While the enforcement of these laws has loosened in recent years, there is little to stop a Saudi man from greatly limiting the movements of his wives or daughters should he choose to do so.
The royal decree lifting the no-driving ban left open the question of whether women would need a male relative’s permission to obtain a driver’s license.
Beyond the effects it could have on Saudi Arabia’s image abroad, letting women drive could help the Saudi economy.
Low oil prices have limited the government jobs that many Saudis have long relied on, and the kingdom is trying to push more citizens, including women, into gainful employment. But some working Saudi women say hiring private drivers to get them to and from work eats up much of their pay, diminishing the incentive to work.
In recent years, many women have come to rely on ride-sharing apps like Uber and Careem to gain some freedom of movement.
Many of the kingdom’s professionals and young people will welcome the change, viewing it as a step to making life in the country a bit more like life elsewhere.
Manal al-Sharif, a Saudi women’s rights advocate who filmed herself driving in 2011 and posted the footage to YouTube to protest the law, celebrated the announcement today.
Sharif was instrumental in organizing groups of women for collective protests to demand an end to the ban on female drivers. She was arrested at the time for taking part in the actions and later wrote a book about her experience. She now lives in Australia.

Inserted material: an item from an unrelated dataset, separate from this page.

formula & symmetry & case & functional & remark & result \\
\hline
Ca$_2$PdCuP$_2$ & No. 38 & - & EV93 & doubtful & average DOS within approximately ±0.4 eV of the Fermi level 0.250 states/eV per atom \\
Ba$_3$NiO$_5$ & No. 140 & substitutional sulfur on the oxygen site (S$_{\mathrm{O}}$) (next to 6 Ba), 1 in 20 & PBEsol & - & energy of substitution 2.09 eV \\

But despite the fact that she was celebrating the success for female drivers, she also pointed out that women are still subject to strict guardianship laws in the country and said the fight for equality was far from over.
Loujain Hathloul, another Saudi advocate who was arrested because of driving in late 2014 and jailed for 73 days, tweeted a simple reaction to the news: “Thank god!”
The royal decree, read by an announcer of state television and signed by Salman, said traffic laws would be amended, including to allow the government to issue driver’s licenses “to men and women alike.”
But the decree said a high-level ministerial committee was being formed to study the other issues that needed to be addressed for the change to take place. For example, police will have to be trained to interact with women in a way that they rarely do in Saudi Arabia, a society where men and women who are not related have little contact.
The committee has 30 days to provide its recommendations, the decree said, so that the new policy can be carried out starting June 24, 2018.
The decree said that the majority of the Council of Senior Scholars — the kingdom’s top clerical body, whose members are appointed by the king — had agreed that the government could permit women to drive if it was done in accordance with Shariah law.